Back in Germany, Al holds a coming out ball for Ma. After some social awkwardness, Ma blows high society away with a sultry dance (which, to this viewer, seemed a little more goofy than sultry, but whatever floats your boat) and she gets a gig doing this exotic little number at a local music house. As luck would have it, Radu happens to be attending her debut as the manservant of the Prince.

Obsessed with revenge, Radu contrives to get Al out house. He then breaks into Al's mansion and attempts to stab Ma. Ma, overcome with fear, faints and falls down a flight of stairs, breaking her neck. Radu, on seeing his dead slave/lover crumpled at the bottom of the stairs (see image above), is overcome with guilt. He carries her body to the couch and then stabs himself in the heart. Enter Albert, who throws himself on Ma's corpse. A title card coldly tells us that "It's too late!" and, then, "The End."

Weirdly, there's actually a second way to view the movie. Though I can't tell whether this is the product of sloppy storytelling or an intentional bit of narrative slight-of-hand. Ma's story about being a captive doesn't seem to hold together well. We see her out alone, by herself, at the beginning of the flick. Later, when Al approaches the tomb, we see her outside the tomb, talking to Radu, both of them acting conspiratorial. If one decides that the cards represent Al's mistaken notions of what's going on, then you get an interesting gloss on the whole plot. Basically, Ma and Radu are lovers that have been luring victims to the cave. Albert overpowers Radu and Ma, left alone, cooks up an alibi that makes her look like Radu's victim. Then Radu's revenge makes more sense as he's not angry at Al for stealing his girl, but angry at Ma for betraying him. Like I said, you've got to decide that the title cards are red herrings to read the flick this way; but once you've made that leap, it all sort of holds together. It even adds a bit to the story, giving the whole tale a "colonial's misunderstanding of the native scene" theme that gives the story extra dramatic weight. This would almost threaten to make the movie interesting. Almost.

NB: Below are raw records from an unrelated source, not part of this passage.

With DFT (r2SCAN), we obtain for the (110) surface of HfOs in Pm-3m a surface energy per unit area of 2.84 J/m2.
With Boltzmann equation in r2SCAN+U, we obtain for MoO7P2 in C2, monoclinic a wave-like tunneling fraction of the lattice thermal conductivity at 300 K from the Boltzmann transport equation with r2SCAN+U of 3.02 % and an average phonon linewidth-to-frequency ratio at 300 K from the Boltzmann transport equation with r2SCAN+U of 1.67 %.
Calculations on the (401) surface plane of Ho5Sb2Tl2 in Cmce, orthorhombic with DFT (r2SCAN) yield a surface energy per unit area of 1.04 J/m2.
With r2SCAN+U, we obtain for MgO10P2Ti2 in P21/c, monoclinic a net spin moment of 0.00 Bohr magnetons per atom.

DFT results

| compound | case | theory | remark | log10 uptake-rate ratio, W(110) over Si₃N₄, at 250 °C (lower bound) | log10 uptake-rate ratio, W(110) over Si₃N₄, at 350 °C (lower bound) | upper bound on log10 of the uptake-rate ratio, W(110) to Si₃N₄, at 250 °C | upper bound on log10 of the uptake-rate ratio, W(110) to Si₃N₄, at 350 °C |
|---|---|---|---|---|---|---|---|
| clean W(110) vs. a-Si₃N₄, σ(NH₂) = 4.3 nm⁻², σ(NH) = 4.3 nm⁻² | initial uptake of HfCl4 after the inhibitor 2,2,6,6-tetramethyl-3,5-heptanedione (enol) (100 Pa; a full layer wherever it stays), precursor at 10 Pa | transition-state theory on optB88-vdW//r2SCAN+rVV10 (no better than guessing on published processes) | r2SCAN+rVV10 missed its lab check on sticking probabilities; first steps on ideal surfaces, not a film's selectivity; one patch of a glass that a learned potential made; the limits are for a further step that takes 1 s or no time; the slab has a lower form; this approach missed its lab check on selectivity; uptake on Si3N4 may be too high; uptake on W(110) is rough | 19.0 | 14.1 | 20.1 | 17.1 |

Calculated properties

revPBE+D3 gives HfB2O5 in P21/c a lattice constant a of 4.404 Å, a lattice constant b of 6.938 Å, a lattice constant c of 8.995 Å and a cell angle β of 90.82 degrees. When HfB2O5 (P21/c) is measured, a = 4.384, b = 6.905, c = 8.973 Å (X-ray diffraction, on the paper's own axes). GGA-PBE predicts that portlandite (hydrated lime) has a lattice constant a of 3.623 Å and a lattice constant c of 5.004 Å. In the lab, it shows a = 3.593, c = 4.909 Å (portlandite (CdI2 type), 299 K, X-ray diffraction). r²SCAN+D4 predicts that tetragonal Zr2Ga in I4/mcm has a formation energy of -0.53 eV per atom. Experimentally, it has a formation enthalpy of -160.2 kJ/mol (powder, high-temperature direct synthesis calorimetry). revPBE predicts that Nb3Au in Pm-3n has a volume of 18.2 Å³ per atom. When it is measured, the volume is 17.73 Å³/atom (diffraction). HSE gives ilmenite-type cobalt metatitanate a lattice constant a of 5.057 Å and a lattice constant c of 13.898 Å. Measurements on CoTiO3 (R-3) find a = 5.044, c = 13.961 Å (ilmenite). PBE+U predicts that cubic thallium vanadium sulfide in I-43m has a lattice constant a of 7.689 Å. In experiments on it, a = 7.497 Å (cubic). rev-vdW-DF2 gives monoclinic tellurium tetrachloride in C2/c a volume of 29.6 Å³ per atom. In experiments on TeCl4 (C2/c), the volume is 29.59 Å³/atom (173 K, diffraction). RPBE gives orthorhombic Na2ZnSn2S6 in Fdd2 a formation energy of -0.69 eV per atom. revPBE predicts that eta-TiNi3 in P6_3/mmc has an isotropic shear modulus of 94.4 GPa, an isotropic Young's modulus of 241 GPa, an isotropic Poisson's ratio of 0.278, an elastic constant C11 of 318 GPa, an elastic constant C12 of 123 GPa and an elastic constant C13 of 102 GPa. revPBE+D3 gives cubic mercury chromium sulfide in Fd-3m (remark: D3 may have made this false) a formation energy of -0.76 eV per atom. HSE06, corrected for spin-orbit coupling gives Ta4AlC3 in P63/mmc a formation energy of -0.62 eV per atom. vdW-DF2 predicts that tetragonal Hf2Au in I4/mmm has a volume of 21.9 Å³ per atom. In experiments on it, the volume is 20.19 Å³/atom (diffraction). AM05 predicts that cubic strontium germanate has an isotropic shear modulus of 125 GPa, an isotropic Young's modulus of 304 GPa, an isotropic Poisson's ratio of 0.211, an elastic constant C11 of 305 GPa, an elastic constant C12 of 110 GPa and an elastic constant C13 of 110 GPa. r²SCAN+rVV10 with independent particles and r²SCAN+rVV10's gap predicts that AlSb in F-43m (on the r2SCAN+rVV10 structure) has an electronic permittivity of 10.5. In the lab, AlSb (F-43m) shows an electronic permittivity of 10.24 (cubic). revPBE gives rhombohedral LuCo3 in R-3m a magnetic moment of 0.94 μB per atom. revPBE gives Co3Al2Si3O12 in Ia-3d a volume of 9.9 Å³ per atom. In experiments on Co3Al2Si3O12 (Ia-3d), the volume is 9.40 Å³/atom (diffraction). OFR2 gives L12 Zr3Al an isotropic shear modulus of 60.6 GPa, an isotropic Young's modulus of 152 GPa, an isotropic Poisson's ratio of 0.255, an elastic constant C11 of 156 GPa, an elastic constant C12 of 77.5 GPa and an elastic constant C13 of 77.5 GPa. When Zr3Al (Pm-3m) is measured, the Young's modulus is 135 GPa (L1_2). LDA predicts that Al2W3O12 in Pbcn has a formation energy of -2.67 eV per atom. MACE-MPA-0 (a learned potential that was trained on PBE), at its own relaxed structure and not DFT's gives Ni2TiAl in Fm-3m a formation energy of -0.62 eV per atom. optB86b-vdW predicts that copper aluminate spinel has a spin moment of Cu of 0.62 μB. r²SCAN predicts that cubic cerium dialuminide in Fd-3m has a volume of 21.3 Å³ per atom. As measured, it has a volume of 21.74 Å³/atom (diffraction). r²SCAN predicts that C15 ZrCr2 in Fd-3m (remark: in its own antiferromagnetic order) has a magnetic moment of 0.00 μB per atom. PBE+D3 gives Ni2MnGa in Fm-3m a lattice constant a of 5.739 Å. Experimentally, Ni2MnGa (Fm-3m) has a = 5.823 Å (cubic austenite). r²SCAN predicts that monoclinic NaCeP2Se6 in P2_1/c has a calculated least direct gap of 0.99 eV.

Even if the whole "hidden" plot is true, it doesn't cover up the fact that the film's a bit of a clunker. The whole mummy's curse thing gets buried in the absurd plot. Much of the acting is clumsy (with the exception of the oddly suggestive acting of Jennings and Negri). Visually, the film's inert. Without snappy dialog to help him, Lubitsch touch doesn't amount to much. Finally, the DVD edition I saw, from Alpha Video, has a washed out, un-restored print and an original soundtrack that is distracting and repetitive.


All in all, Eyes of the Mummy is little more than a cult curiosity best suited for those interested in what is often claimed to be the first mummy flick or those who want to see early work from Lubitsch. Otherwise, like the Prince, take the warning and stay away.